**What you need to do:**
**a.** According to the text about song lyrics and women's dignity, how old is the daughter who was playing some of her favorite songs on the road trip?
**b.** List the three things that the text about song lyrics and women's dignity names directly after the words "albeit in the cause of".

**Excerpt to read:**
Start of Block
In her words: “I am all used up.”
Holding herself hostage to who she used to be – or rather what she used to do – is not untypical of those who survive prostitution on the streets. Reclaiming a sense of wholeness and dignity can take years to achieve, once it has been stripped away by shameless pimps and predators.
Misappropriation of language doesn’t help ..
The other day on a raod trip with my kids, my 12-year-old daughter was happily playing some of her favorite songs by P!nk. I get the raw, social justice, stand-up-and-be-counted sentiment to many of P!nk’s songs; what I don’t get, and feel is regrettable, is the constant use of expletives in many of her lyrics. Like these lines from ‘Fuckin’ Perfect’:
Pretty, pretty please, don’t you ever ever feel
Like you’re less than fuckin’ perfect
Pretty pretty please, if you ever, ever feel like you’re nothing
You’re fuckin’ perfect to me!
Or this lyric from ‘I Am Here’:
I wanna make some mistakes, I wanna sleep in the mud
I wanna swim in the flood, I wanna fuck ’til I’m done ..
When lyrics are laced with this kind of aggression and sexual excess — albeit in the cause of justice, liberation and indignation —I’m not sure that it serves the cause of women’s rights and dignity. What do such loose lyrics do for 12-year-olds like my daughter? To me they prematurely sexualize and vulgarize their evolving sense of identity, in a culture already steeped in the degradation of women.
End of Block
**Stored data:**
Start of Block
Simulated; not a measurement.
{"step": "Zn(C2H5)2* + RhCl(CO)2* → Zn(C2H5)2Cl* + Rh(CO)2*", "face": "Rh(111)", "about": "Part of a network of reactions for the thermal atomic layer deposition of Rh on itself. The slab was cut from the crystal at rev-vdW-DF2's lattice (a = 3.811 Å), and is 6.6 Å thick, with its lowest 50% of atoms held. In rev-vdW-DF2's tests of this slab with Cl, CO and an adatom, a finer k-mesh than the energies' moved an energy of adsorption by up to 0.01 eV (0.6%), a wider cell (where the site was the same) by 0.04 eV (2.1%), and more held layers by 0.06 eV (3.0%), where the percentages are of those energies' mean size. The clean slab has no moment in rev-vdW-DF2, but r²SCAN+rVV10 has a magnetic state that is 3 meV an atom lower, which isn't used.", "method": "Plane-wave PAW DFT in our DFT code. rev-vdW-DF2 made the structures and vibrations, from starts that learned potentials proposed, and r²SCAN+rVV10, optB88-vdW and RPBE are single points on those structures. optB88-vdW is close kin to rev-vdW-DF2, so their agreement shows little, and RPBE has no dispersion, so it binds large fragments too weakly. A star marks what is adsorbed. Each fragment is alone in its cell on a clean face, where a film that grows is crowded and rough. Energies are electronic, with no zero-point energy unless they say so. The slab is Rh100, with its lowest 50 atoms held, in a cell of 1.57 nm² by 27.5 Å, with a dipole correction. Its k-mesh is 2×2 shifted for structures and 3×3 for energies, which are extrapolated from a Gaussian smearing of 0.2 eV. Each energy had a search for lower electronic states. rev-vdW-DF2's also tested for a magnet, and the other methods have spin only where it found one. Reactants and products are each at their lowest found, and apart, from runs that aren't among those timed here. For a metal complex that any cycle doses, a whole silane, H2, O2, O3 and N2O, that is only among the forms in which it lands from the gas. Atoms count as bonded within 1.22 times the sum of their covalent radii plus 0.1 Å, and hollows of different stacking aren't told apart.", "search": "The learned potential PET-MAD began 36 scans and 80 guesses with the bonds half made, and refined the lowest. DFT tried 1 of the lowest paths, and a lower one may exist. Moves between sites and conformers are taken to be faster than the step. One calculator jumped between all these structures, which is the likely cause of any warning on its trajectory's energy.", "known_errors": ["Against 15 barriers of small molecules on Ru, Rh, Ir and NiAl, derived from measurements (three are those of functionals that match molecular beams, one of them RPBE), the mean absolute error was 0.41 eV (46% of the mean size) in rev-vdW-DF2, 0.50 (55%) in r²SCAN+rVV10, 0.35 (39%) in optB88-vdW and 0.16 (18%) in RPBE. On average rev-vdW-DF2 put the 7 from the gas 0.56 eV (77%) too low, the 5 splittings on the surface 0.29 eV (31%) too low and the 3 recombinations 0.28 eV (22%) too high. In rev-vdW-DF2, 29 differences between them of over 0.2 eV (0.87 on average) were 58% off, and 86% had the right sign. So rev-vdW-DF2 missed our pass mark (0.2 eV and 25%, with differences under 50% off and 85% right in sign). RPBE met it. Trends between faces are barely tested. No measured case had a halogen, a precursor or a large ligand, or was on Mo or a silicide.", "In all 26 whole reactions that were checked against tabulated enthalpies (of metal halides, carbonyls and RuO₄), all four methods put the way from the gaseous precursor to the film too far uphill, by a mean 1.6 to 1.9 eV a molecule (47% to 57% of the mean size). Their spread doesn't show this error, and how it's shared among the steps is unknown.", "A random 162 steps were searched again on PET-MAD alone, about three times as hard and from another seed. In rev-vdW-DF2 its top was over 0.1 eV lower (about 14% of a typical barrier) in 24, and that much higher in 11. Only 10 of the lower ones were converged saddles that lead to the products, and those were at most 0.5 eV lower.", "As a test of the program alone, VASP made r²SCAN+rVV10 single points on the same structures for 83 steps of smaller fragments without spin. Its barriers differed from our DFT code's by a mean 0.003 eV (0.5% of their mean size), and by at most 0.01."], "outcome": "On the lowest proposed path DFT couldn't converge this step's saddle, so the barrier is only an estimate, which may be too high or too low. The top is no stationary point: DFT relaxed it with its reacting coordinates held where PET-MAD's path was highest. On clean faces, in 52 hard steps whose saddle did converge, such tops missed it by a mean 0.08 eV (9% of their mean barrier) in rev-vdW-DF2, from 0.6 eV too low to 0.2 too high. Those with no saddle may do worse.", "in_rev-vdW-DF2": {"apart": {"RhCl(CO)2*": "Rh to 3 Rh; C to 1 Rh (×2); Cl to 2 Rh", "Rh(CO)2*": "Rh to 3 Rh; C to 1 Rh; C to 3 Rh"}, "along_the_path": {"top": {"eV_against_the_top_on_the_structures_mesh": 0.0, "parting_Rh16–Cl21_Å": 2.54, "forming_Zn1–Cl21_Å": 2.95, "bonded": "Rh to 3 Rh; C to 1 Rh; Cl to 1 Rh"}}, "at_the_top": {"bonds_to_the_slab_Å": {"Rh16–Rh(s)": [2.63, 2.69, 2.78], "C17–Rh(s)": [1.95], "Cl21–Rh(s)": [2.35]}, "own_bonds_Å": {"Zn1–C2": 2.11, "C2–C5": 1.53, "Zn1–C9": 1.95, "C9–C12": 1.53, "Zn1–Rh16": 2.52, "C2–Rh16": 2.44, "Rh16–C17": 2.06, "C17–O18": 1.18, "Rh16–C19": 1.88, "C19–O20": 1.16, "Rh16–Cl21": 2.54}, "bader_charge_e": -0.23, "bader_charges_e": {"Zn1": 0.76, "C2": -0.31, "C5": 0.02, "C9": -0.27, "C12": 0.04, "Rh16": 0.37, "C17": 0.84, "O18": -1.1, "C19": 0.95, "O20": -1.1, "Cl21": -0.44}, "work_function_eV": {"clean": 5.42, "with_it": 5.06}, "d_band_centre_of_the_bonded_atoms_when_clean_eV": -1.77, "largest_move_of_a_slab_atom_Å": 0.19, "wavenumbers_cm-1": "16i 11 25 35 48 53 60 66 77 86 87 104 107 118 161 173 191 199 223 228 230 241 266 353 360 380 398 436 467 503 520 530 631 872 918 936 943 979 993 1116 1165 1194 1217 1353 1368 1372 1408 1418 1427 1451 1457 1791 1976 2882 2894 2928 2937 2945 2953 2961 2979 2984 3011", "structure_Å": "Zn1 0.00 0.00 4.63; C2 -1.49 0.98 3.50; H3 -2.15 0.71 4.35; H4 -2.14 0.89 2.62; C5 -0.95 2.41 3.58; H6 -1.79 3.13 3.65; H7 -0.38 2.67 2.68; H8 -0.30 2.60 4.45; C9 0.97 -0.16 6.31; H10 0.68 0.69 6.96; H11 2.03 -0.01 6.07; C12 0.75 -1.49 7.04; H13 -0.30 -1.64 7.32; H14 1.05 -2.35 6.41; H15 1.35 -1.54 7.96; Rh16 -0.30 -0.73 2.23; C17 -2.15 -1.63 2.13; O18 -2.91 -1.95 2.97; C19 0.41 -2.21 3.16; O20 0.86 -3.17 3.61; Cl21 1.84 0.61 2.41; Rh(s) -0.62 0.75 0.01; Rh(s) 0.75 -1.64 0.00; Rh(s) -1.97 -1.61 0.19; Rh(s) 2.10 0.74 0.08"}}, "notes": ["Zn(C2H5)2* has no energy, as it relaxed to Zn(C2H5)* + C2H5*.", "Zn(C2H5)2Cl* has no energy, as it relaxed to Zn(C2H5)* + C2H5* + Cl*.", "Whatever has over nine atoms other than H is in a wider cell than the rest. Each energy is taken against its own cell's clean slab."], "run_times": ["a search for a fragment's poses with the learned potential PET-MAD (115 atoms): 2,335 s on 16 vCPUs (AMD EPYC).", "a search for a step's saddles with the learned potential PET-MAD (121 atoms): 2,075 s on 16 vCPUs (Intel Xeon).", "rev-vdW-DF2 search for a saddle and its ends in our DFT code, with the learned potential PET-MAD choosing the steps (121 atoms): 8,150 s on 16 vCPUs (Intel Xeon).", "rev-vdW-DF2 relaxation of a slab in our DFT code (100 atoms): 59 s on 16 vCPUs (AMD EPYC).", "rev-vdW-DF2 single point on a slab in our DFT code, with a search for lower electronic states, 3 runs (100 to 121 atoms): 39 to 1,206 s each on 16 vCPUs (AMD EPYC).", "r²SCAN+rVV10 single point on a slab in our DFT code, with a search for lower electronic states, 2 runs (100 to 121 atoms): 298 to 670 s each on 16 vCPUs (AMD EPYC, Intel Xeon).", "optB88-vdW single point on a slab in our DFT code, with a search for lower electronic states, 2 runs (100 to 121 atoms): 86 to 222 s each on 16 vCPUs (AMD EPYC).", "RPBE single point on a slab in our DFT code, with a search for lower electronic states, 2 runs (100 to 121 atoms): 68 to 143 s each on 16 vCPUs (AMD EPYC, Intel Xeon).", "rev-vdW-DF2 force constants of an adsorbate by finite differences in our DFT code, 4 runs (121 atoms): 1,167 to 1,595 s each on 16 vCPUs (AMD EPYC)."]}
End of Block
**Responses per task:**
**a.** She is 12 years old.

**b.** Justice, liberation and indignation.